Re: Memory management and threads

Post by chrisw »

mar wrote: Tue Sep 15, 2020 11:07 pm thanks.

values of 5-yr old cheng (lazy smp) on my 8-core Ryzen, 4MB hash, startpos to depth 20:

Code: Select all

1T: time 54363 nodes 131382573 nps 2416764
2T: time 35140 nodes 166246539 nps 4730977
4T: time 37180 nodes 338705372 nps 9109880
8T: time 18374 nodes 292388814 nps 15913182
so nps scaling is as follows:

Code: Select all

1T: 1.0x
2T: 1.96x
4T: 3.77x
8T: 6.58x
not great, not terrible, but with little effort back then

so your <2x speedup on 4 cores seems a bit low indeed (assuming 4 physical cores)
now that I look at your results, it seems like some test suite of >300 positions, I assume you get the same scaling for a fixed position
searched for a longer time? (say startpos + 30 seconds)
4 threads, 6 core machine. Test suite is just short if 1000 positions.

Good idea to test with more time, will take a look at that tomorrow and report back.

Since the above results, it’s been through a tuning with 37 M positions rather than the prior which was 22 M. As an aside that gained 30 Elo in a quick test, not enough games played though.

So, result with nothing else different other than eval weights, I now get:
1 thread 2.3 Mnps
4 threads 3.9 Mnps

As opposed to prior which was 2.2 and 4.1, it’s very often that nps comes out different depending on some eval change.

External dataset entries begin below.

H9 -0.00382 0.00032 0.00039
H10 -0.00010 -0.00256 -0.00106
H11 -0.00040 0.00066 -0.00034
H12 -0.00254 -0.00471 -0.00221
H13 -0.00036 -0.00023 -0.00042
H14 -0.00010 -0.00014 0.00037
H15 -0.00043 -0.00003 -0.00011
H16 0.00036 -0.00101 -0.00101
H17 0.00034 0.00038 -0.00049
H18 0.00163 -0.00184 -0.00038
H19 -0.00282 0.00295 -0.00463
H20 -0.00008 0.00006 -0.00019
H21 -0.00127 -0.00030 -0.00111
H22 0.00134 0.00101 -0.00094
H23 0.00010 -0.00047 0.00006
H24 0.00039 -0.00017 0.00003
H25 -0.00021 0.00007 0.00028
H26 0.00053 0.00021 -0.00056
H27 0.00040 -0.00082 -0.00046
Mg1 -0.01216 0.00383 -0.00892
Mg2 -0.01207 -0.00942 -0.00529
Mg3 0.00152 -0.00043 -0.00073
Mg4 -0.00160 0.00201 0.00150
Mg5 0.00217 0.00191 0.00088
Mg6 -0.00094 0.00009 0.00075
Mg7 0.00129 -0.00052 0.00164
Mg8 0.00057 -0.00001 0.00131
Mg9 -0.00125 0.00212 -0.00018
K1 0.00070 0.00027 0.00000
Rb1 -0.00015 0.00025 0.00022
Rb2 -0.00156 -0.00035 0.00122
Rb3 0.00008 0.00101 0.00022
Rb4 -0.00018 -0.00183 0.00134
Au1 0.00034 0.00030 -0.00141
Au2 -0.00069 0.00150 -0.00171
Au3 -0.00059 -0.00125 0.00033
Au4 0.00064 -0.00241 -0.00011

H4 moved by 0.01500 0.00002 0.00000; energy -85063.391450
H1 0.00475 0.00079 -0.00114
H2 0.00020 -0.00101 0.00029
H3 0.00061 0.00203 -0.00127
H4 -0.05838 -0.00105 0.00146
H5 0.00027 -0.00025 0.00107
H6 -0.00323 0.00085 0.00040
H7 0.00491 -0.00009 0.00039
H8 -0.00001 -0.00065 0.00106
H9 0.00073 -0.00110 0.00002
H10 0.00064 -0.00230 -0.00300
H11 -0.00057 0.00072 -0.00044
H12 0.00427 0.00134 -0.00723
H13 0.00060 0.00154 0.00161
H14 0.00000 -0.00038 0.00051
H15 0.00405 -0.00115 0.00683
H16 0.00143 -0.00043 -0.00089
H17 0.00048 0.00053 -0.00057
H18 0.00293 -0.00038 -0.00036
H19 0.00098 0.00021 -0.00013
H20 0.00016 0.00029 -0.00038
H21 -0.00187 -0.00004 0.00014
H22 0.00106 0.00141 0.00341
H23 -0.00006 -0.00035 0.00022
H24 0.00082 0.00049 0.00233
H25 0.00145 -0.00217 -0.00361
H26 0.00064 0.00026 -0.00049
H27 0.00119 -0.00085 -0.00145
Mg1 -0.00409 -0.00024 0.00028
Mg2 0.01501 0.00586 -0.00234
Mg3 0.01492 -0.00613 0.00148
Mg4 -0.00361 0.00160 0.00341
Mg5 0.01114 0.00053 0.00044
Mg6 -0.00312 -0.00197 -0.00090
Mg7 -0.00166 -0.00016 0.00112
Mg8 0.00042 0.00102 -0.00211
Mg9 0.00170 0.00190 -0.00110
K1 0.00053 0.00017 0.00009
Rb1 -0.00005 0.00019 -0.00085
Rb2 -0.00100 -0.00007 0.00191
Rb3 0.00170 0.00071 0.00024
Rb4 0.00016 -0.00015 0.00157
Au1 0.00000 0.00039 -0.00165
Au2 -0.00044 0.00129 -0.00112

I still have the idea in the back of my head that if one does heavy heavy processing before actually expanding the node and looking at the children, to select, sort and throw out potential moves, and that is successful, then ratio of prior processing to then processing N moves is significant. Effective sort/prune (which would be increased by finding more tt moves with SMP) is going to show up as less nps. It was proposed earlier that very lazy SMP should just linear scale anyway, but, not sure at the moment....